In order to help the trainees bond with the campers and practice verbal and non-verbal communication as much as possible, we created a scavenger hunt for the first day at camp. Each team consisted of 8-9 Mongolian campers and 2 Americans (each American with a digital camera). To really make the communication happen, we made the scavenger list in Mongolian. The campers needed to find ways to let their Americans know they needed to:
- Get a picture with the entire team touching one of the yellow rocks (half way up a mountain)
- Lift one of the campers in the air
- Know the names of all their Mongolian teammates
- Sing one verse of a mongolian song
- Create a team pyramid
- Take a picture of 4 campers and an american doing a cartwheel simultaneously
(all in Mongolian)
ME: "What are S'mores?"
MONGOLIAN KID CAMPERS: "*name brand cracker* then chocolate then hot white candy then *name brand cracker."
"like hot bon-bon"
"with fire chocopie" "sweet cracker (miming on top) chocolate (miming on top) white on fire candy (miming on top) more sweet cracker then yum yum tasty"
After each team explained it, we let the campers know that we would be making S'mores the next day during the camp fire. They were all impressed and very pleased with our "jinkhin" (authentic) American camp food. During the camp fire we sang Mongolian and American songs, including both national anthems, as prompted by the campers.
One of the most difficult parts of being a Peace Corps volunteer is learning how to work with a counterpart, and the greatest role of a Peace Corps volunteer is to build the capacity of your counterparts. The process of working with your counterpart and your host country organization to find the needs of the community and work with your counterpart to help them effectively do the work that is necessary is time consuming, frustrating, and typically doesn't work how you want it to. But, what WE want is not the point.
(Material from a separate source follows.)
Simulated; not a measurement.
{"formula": "Ge2TeI2", "space_group": "R-3m", "property": "spin–orbit splittings at the band edges", "method": {"name": "r²SCAN with spin–orbit coupling", "program": "dft", "known_error": "In our tests on 11 semiconductors with no atom heavier than tellurium, r²SCAN's split-off energies were typically 5% under the measured ones (in Carrier and Wei, arXiv:cond-mat/0403409), while its gaps are usually too narrow, and its spin splittings have had only one test against measurement (Sakano et al., arXiv:1205.3005)."}, "notes": ["The bands, and so the gap, were made self-consistent with spin–orbit coupling, with no atom moved.", "The crystal has an inversion, which with time reversal keeps every level twofold, so no band's spins are split.", "The remaining notes are on the crystal's structure and ground state.", "The gap in r²SCAN+rVV10 is typically 20 to 30% too narrow, by our tests.", "With spin–orbit coupling a gap in r²SCAN+rVV10 is usually too narrow, so it needn't be nearer the real one than the gap without."], "caution": "The crystal's structure or ground state is in some doubt; see the notes after the results.", "structure": {"cell": {"a": 4.211, "c": 30.978}, "sites": [["Ge", "6c", 0, 0, 0.3885], ["Te", "3a", 0, 0, 0], ["I", "6c", 0, 0, 0.2211]], "relaxed_in": "r²SCAN+rVV10", "starting_structure": "a calculated one from the Alexandria database"}, "values": {"r²SCAN_gap_without_the_coupling_eV": 1.28, "r²SCAN_gap_with_the_coupling_eV": 1.07, "valence_top_at": "Γ", "conduction_bottom_at": "Γ", "valence_spin_splitting_meV": 0, "valence_spin_splitting_coefficient_α_eV_Å": 0, "conduction_split_off_energy_eV": 0.27, "conduction_spin_splitting_meV": 0, "conduction_spin_splitting_coefficient_α_eV_Å": 0}, "ground_state": {"method": "r²SCAN+rVV10", "program": "dft", "energy_above_hull_meV_per_atom": 34, "magnetic_order": "none"}, "notes_on_the_results": {"notes": ["Without the coupling, the conduction edge at Γ has three levels within 122 meV. With it, the second pair of levels there lies 254 meV higher than the first, and the third 314 meV higher. That fits one threefold level which the crystal field has split, with a split-off energy of 269 meV, though the levels' orbitals weren't examined.", "Without the coupling, the valence edge isn't a threefold level that lies clear of the other bands, so it gets no split-off energy.", "The remaining notes are on the crystal's structure and ground state.", "The crystal's relaxation moved far from the starting structure.", "The crystal's relaxation began in space group C2/m with 5 atoms in the primitive cell, and ended within 0.03 Å of the higher symmetry of space group R-3m."]}, "run_times": {"this_property": ["r²SCAN single point, 2 runs (5 atoms): 6 s (64 k-points) and 16 s (243 k-points) on 4 vCPUs (Intel Xeon).", "r²SCAN single point with band energies, 2 runs (5 atoms, 64 k-points): 10 s (bands at 28 k-points) and 19 s (bands at 136 k-points) on 4 vCPUs (Intel Xeon).", "r²SCAN+SOC single point with band energies (5 atoms, 64 k-points, with a search for the band edges over many further k-points): 8 s on 16 vCPUs (Intel Xeon).", "Together these used 5.5 vCPU-minutes."]}}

This is a hard concept to teach. I know the trainees have been very frustrated by it, and I have been frustrated by trying to teach it. Luckily, it was a highly successful few days in at the children's camp.
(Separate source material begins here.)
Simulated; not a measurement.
{"formula": "PrBi2O4I", "space_group": "P4/mmm", "property": "electronic permittivity and Born charges", "method": {"name": "HSE06 perturbation theory, with the ions held, on the structure from r²SCAN", "program": "our DFT code", "known_error": "In our tests of HSE06 on 19 crystals without moments, the electronic permittivity was typically 2% from the measured one, and at worst 35% too low, but no tested crystal had 4f in the core."}, "notes": ["The indices and the reflectance, at normal incidence, hold well below the gap and above the vibrations, and the polarisability is by Clausius and Mossotti's relation. A single permittivity is a mean over directions, and the single index and the reflectance follow from the mean electronic permittivity. The principal indices are listed lowest first, and the birefringence is their spread.", "Tensors have x along a and y in the plane of a and b, and a Born tensor is that of the atom at its site's listed position, with a row for each direction of the field.", "The structure's stability wasn't tested in HSE06.", "The values leave out spin–orbit coupling.", "The remaining notes are on the crystal's structure and ground state.", "Pr is calculated as trivalent, with its 4f electrons held in the core, so their moment and levels are left out. Its PAW file is pslibrary's, regenerated with an added f projector that was set by agreement with VASP.", "Pr's filled 4f level can really lie above the anions' bands, and narrow the gap greatly.", "The gap in r²SCAN is typically 20 to 30% too narrow, by our tests.", "With spin–orbit coupling a gap in r²SCAN is usually too narrow, so it needn't be nearer the real one than the gap without.", "The ground state's values with spin–orbit coupling are our DFT code's without it, plus the changes that VASP finds in r²SCAN, since our DFT code can't add it with our PAW files that hold 4f electrons in the core."], "caution": "The crystal's structure or ground state is in some doubt; see the notes after the results.", "values": {"electronic_permittivity": 5.76, "refractive_index": 2.4, "principal_refractive_indices": [2.251, 2.47, 2.47], "birefringence": 0.219, "reflectance_below_the_gap": 0.169, "electronic_polarisability_Å3_per_formula_unit": 22.8, "electronic_permittivity_tensor": [[6.1, 0, 0], [0, 6.1, 0], [0, 0, 5.07]], "born_charges_e": [{"site": "Pr", "mean": 4.44, "tensor": [[3.77, 0, 0], [0, 3.77, 0], [0, 0, 5.79]]}, {"site": "Bi", "mean": 4.59, "tensor": [[5.43, 0, 0], [0, 5.43, 0], [0, 0, 2.91]]}, {"site": "O", "mean": -2.96, "tensor": [[-4.16, 0, 0], [0, -2.24, 0], [0, 0, -2.47]]}, {"site": "I", "mean": -1.8, "tensor": [[-1.83, 0, 0], [0, -1.83, 0], [0, 0, -1.75]]}]}, "structure": {"cell": {"a": 3.993, "c": 9.766}, "sites": [["Pr", "1a", 0, 0, 0], ["Bi", "2h", 0.5, 0.5, 0.2598], ["O", "4i", 0, 0.5, 0.1519], ["I", "1b", 0, 0, 0.5]], "relaxed_in": "r²SCAN", "starting_structure": "a measured one from the Crystallography Open Database"}, "ground_state": {"method": "r²SCAN", "program": "our DFT code", "energy_above_hull_meV_per_atom": 0, "magnetic_order_without_4f_moments": "none"}, "notes_on_the_results": {"notes": ["The remaining notes are on the crystal's structure and ground state.", "The ground state's band edges weren't searched for again with spin–orbit coupling, so its gap with that may be too wide."]}, "run_times": {"this_property": ["Our DFT code, HSE06 single point (8 atoms, 32 k-points): 25 s on 16 vCPUs (AMD EPYC).", "Our DFT code, HSE06 DFPT permittivity and Born charges with their ground state (8 atoms, 32 k-points, 128-point k-mesh for the field's response in a reduced basis, 864-point k-mesh for the sum of the electric susceptibility, 18-point k-mesh for the exact exchange in that response): 7.7 min on 32 vCPUs (AMD EPYC).", "Together these used 4.2 vCPU-hours."]}}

Allison presents on HIV/AIDS asking students to place cards with behaviors in the "high risk" "medium risk" "little risk" and "no risk" catagories.
Megan presented on the topic of Self-esteem asking the campers to write postiive things about each other on papers on their back.
Molly's presentation on friendship went remarkably well as she had to present to teenagers and was able to help facilitate a great conversation the campers brought up about romantic relationships.
One of the most important things to teach as a CYD volunteer is life skills, and counterpart work is essential. Uugana, the PST CYD technica coordinator for the summer, had to work major overtime to work with each of the 8 trainees to help them prepare their life skills sessions. Each trainee was instructed to use Uugana as they would their counterpart at site. Unfortunatley for Uugana, much of the work is supposed to be on the shoulders of the counterpart. Thankfully, she's a good sport, and did an excellent job with the trainees. The trainees & Uugana presented on topics such as:
- Self esteem
- Decision making
Though I'm completely pooped (as are the trainees), I feel as though they will be much better prepared to create sustainable work at site! Now to sleep!